Could you reproduce the lines below from the one with "cubic VNa6I8 [Fm-3m, cubic]" through the one with "triclinic IrNi2Hf3H3 [P-1, triclinic]"? Keep both ends and add nothing.

━━━ Available records ━━━

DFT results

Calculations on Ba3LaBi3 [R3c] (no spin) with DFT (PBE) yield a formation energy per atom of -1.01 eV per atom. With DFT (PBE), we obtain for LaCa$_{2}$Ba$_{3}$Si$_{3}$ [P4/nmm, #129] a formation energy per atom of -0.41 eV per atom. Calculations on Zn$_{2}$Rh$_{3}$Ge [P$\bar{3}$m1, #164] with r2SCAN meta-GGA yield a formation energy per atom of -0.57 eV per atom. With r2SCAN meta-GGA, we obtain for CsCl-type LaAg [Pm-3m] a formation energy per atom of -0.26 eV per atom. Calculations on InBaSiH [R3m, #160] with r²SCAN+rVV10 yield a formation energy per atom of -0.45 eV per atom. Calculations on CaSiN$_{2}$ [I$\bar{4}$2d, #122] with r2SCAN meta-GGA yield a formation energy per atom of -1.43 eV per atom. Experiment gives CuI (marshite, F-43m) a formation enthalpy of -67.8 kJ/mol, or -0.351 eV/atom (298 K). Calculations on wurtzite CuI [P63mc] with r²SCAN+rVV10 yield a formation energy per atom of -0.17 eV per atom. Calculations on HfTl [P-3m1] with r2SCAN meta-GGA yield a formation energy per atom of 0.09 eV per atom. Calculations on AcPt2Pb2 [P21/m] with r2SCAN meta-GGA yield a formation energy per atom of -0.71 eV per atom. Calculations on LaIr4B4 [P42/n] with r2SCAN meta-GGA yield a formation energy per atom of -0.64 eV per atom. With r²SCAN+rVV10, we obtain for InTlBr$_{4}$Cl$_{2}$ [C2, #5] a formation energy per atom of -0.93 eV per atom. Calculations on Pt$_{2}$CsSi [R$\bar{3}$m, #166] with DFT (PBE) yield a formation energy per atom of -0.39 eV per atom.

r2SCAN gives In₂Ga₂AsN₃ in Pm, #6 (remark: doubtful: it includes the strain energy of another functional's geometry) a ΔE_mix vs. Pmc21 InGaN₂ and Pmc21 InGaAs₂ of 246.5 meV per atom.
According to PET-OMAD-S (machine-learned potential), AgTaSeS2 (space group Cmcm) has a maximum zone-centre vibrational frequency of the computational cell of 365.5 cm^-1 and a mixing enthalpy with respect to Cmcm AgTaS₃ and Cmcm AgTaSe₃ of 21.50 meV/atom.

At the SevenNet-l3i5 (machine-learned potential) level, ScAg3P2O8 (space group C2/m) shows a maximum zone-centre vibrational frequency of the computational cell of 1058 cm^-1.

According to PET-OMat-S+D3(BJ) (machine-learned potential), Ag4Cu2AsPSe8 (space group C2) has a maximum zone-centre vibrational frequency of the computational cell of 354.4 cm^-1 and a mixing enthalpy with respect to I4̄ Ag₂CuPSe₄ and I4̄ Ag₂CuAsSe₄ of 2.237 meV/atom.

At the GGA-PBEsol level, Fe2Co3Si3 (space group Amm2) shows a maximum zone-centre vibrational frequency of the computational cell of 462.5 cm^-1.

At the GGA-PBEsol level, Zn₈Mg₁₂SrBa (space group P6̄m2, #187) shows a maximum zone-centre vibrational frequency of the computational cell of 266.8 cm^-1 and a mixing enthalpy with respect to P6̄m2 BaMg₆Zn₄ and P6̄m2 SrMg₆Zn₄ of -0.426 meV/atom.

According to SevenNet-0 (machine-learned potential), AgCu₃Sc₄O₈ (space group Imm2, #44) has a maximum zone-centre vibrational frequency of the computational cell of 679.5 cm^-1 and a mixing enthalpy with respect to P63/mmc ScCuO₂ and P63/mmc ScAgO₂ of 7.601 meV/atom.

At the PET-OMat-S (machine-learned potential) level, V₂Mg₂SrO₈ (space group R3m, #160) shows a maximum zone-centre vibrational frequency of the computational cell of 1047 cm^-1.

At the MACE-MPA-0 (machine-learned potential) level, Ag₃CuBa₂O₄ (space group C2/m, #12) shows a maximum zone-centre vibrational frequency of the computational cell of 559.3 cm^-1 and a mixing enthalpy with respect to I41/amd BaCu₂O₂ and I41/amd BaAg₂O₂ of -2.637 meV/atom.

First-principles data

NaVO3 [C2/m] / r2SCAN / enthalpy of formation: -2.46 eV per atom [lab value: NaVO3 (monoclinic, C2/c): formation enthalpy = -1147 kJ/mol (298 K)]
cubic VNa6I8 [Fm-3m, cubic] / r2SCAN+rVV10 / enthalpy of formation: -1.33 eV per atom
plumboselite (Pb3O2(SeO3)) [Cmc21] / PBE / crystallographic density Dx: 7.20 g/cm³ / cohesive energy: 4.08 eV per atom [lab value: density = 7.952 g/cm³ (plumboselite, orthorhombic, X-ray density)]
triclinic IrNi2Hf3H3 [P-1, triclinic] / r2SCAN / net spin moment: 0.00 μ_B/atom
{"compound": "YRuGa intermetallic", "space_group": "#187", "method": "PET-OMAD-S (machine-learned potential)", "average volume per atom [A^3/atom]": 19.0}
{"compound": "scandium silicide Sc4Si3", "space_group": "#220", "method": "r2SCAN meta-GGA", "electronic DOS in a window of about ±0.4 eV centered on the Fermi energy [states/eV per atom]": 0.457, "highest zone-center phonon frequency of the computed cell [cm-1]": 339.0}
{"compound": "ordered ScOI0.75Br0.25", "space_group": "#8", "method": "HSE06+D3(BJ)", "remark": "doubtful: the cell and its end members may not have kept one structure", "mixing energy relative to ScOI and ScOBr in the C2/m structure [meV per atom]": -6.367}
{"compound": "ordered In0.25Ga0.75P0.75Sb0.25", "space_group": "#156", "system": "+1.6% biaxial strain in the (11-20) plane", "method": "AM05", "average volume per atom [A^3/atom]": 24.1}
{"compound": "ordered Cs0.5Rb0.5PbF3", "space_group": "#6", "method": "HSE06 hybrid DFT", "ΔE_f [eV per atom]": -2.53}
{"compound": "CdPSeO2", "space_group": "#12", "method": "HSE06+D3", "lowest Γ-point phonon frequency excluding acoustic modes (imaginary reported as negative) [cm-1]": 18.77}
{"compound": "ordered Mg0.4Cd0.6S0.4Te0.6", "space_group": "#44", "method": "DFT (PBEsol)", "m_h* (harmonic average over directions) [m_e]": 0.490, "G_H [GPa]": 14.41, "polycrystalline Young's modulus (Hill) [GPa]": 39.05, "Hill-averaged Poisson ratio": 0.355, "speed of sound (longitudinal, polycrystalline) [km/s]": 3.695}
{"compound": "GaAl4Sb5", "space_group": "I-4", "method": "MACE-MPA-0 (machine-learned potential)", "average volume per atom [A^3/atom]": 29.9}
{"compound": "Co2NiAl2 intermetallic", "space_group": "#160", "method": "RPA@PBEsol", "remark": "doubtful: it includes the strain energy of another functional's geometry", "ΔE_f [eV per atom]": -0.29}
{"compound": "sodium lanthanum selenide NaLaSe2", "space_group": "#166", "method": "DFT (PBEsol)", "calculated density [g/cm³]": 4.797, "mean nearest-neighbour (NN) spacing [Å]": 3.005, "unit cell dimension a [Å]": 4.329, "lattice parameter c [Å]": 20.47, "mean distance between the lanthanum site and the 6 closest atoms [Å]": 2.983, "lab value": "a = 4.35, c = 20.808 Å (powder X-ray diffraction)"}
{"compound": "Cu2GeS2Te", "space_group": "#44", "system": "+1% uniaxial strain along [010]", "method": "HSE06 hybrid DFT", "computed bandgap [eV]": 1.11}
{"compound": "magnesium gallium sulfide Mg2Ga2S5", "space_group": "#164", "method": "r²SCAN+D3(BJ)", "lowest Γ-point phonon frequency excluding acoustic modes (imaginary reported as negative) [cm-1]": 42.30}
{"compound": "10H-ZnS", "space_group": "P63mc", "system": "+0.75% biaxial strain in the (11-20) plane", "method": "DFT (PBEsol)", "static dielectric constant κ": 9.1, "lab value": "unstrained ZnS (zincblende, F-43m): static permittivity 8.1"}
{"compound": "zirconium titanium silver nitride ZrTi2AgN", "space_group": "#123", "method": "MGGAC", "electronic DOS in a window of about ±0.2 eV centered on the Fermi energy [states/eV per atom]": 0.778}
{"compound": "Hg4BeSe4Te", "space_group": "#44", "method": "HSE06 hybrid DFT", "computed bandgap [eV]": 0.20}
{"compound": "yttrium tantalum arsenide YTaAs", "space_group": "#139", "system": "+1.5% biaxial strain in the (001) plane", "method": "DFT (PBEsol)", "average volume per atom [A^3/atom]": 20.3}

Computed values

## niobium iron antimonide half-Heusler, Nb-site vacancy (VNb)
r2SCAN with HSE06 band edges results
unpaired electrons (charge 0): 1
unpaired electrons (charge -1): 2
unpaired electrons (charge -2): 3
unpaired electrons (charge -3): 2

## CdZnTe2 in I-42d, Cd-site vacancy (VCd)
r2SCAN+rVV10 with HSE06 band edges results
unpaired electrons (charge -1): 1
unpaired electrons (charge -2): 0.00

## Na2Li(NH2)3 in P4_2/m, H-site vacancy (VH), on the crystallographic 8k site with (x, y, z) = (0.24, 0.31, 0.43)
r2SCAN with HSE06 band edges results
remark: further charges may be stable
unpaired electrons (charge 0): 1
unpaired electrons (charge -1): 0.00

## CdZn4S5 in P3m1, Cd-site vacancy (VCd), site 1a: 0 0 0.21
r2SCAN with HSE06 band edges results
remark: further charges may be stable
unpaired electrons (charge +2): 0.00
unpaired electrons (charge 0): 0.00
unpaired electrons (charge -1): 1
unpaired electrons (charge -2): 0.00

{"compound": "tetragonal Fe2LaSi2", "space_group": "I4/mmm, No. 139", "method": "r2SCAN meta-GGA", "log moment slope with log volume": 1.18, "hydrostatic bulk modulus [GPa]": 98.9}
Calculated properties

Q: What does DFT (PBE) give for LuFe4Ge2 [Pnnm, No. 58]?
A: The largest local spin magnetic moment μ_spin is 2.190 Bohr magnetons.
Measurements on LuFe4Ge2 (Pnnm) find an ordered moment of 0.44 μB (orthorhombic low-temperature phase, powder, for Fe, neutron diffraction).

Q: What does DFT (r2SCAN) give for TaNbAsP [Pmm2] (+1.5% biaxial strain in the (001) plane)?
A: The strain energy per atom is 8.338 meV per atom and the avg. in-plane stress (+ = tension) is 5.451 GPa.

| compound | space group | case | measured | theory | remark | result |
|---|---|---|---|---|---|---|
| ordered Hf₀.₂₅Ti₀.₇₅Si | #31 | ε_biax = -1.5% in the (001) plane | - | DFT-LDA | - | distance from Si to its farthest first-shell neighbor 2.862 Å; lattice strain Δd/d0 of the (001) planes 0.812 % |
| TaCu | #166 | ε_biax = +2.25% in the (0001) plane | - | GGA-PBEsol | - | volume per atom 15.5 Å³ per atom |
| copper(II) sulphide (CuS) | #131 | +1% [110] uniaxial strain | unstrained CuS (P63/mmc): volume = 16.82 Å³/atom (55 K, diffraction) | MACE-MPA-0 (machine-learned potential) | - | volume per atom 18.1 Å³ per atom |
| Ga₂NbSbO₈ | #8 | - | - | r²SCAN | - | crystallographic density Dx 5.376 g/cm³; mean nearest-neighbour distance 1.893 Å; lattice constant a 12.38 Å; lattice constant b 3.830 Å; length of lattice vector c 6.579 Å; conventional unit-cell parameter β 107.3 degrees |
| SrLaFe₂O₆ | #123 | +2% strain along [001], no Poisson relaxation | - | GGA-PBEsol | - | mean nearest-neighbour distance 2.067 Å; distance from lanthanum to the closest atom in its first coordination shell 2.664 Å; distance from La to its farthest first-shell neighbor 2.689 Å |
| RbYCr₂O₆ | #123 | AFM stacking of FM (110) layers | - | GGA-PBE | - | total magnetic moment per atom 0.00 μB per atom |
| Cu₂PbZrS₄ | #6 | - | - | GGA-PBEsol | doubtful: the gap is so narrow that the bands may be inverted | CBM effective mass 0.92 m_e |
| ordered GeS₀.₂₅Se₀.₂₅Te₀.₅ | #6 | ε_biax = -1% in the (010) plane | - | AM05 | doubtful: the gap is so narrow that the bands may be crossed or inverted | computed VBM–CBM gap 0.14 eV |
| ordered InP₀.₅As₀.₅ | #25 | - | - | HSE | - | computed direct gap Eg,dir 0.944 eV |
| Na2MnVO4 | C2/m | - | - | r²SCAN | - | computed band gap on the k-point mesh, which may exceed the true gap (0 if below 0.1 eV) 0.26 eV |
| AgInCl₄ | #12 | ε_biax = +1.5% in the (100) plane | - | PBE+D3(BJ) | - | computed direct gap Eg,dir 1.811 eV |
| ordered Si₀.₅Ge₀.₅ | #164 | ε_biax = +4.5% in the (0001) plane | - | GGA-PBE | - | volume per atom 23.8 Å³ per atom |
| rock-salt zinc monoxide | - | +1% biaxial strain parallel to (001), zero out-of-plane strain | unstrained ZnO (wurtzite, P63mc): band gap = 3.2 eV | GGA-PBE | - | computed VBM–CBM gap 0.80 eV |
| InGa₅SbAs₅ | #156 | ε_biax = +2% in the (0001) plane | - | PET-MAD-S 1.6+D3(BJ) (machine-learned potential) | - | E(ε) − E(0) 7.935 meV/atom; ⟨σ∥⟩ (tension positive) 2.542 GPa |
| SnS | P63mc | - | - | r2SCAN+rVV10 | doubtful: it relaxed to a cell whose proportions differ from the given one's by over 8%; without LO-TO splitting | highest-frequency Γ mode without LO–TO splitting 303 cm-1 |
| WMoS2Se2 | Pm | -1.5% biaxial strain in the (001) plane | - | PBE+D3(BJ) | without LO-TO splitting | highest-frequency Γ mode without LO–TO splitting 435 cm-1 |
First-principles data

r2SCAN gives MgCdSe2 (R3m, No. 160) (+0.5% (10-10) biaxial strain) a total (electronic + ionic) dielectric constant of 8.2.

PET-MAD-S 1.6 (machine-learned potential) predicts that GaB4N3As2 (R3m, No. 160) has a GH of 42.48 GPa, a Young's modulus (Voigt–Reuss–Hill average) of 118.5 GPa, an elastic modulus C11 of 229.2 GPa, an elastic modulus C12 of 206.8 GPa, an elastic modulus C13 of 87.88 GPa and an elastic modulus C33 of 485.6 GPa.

━━━

- Task result:
cubic VNa6I8 [Fm-3m, cubic] / r2SCAN+rVV10 / enthalpy of formation: -1.33 eV per atom
plumboselite (Pb3O2(SeO3)) [Cmc21] / PBE / crystallographic density Dx: 7.20 g/cm³ / cohesive energy: 4.08 eV per atom [lab value: density = 7.952 g/cm³ (plumboselite, orthorhombic, X-ray density)]
triclinic IrNi2Hf3H3 [P-1, triclinic] / r2SCAN / net spin moment: 0.00 μ_B/atom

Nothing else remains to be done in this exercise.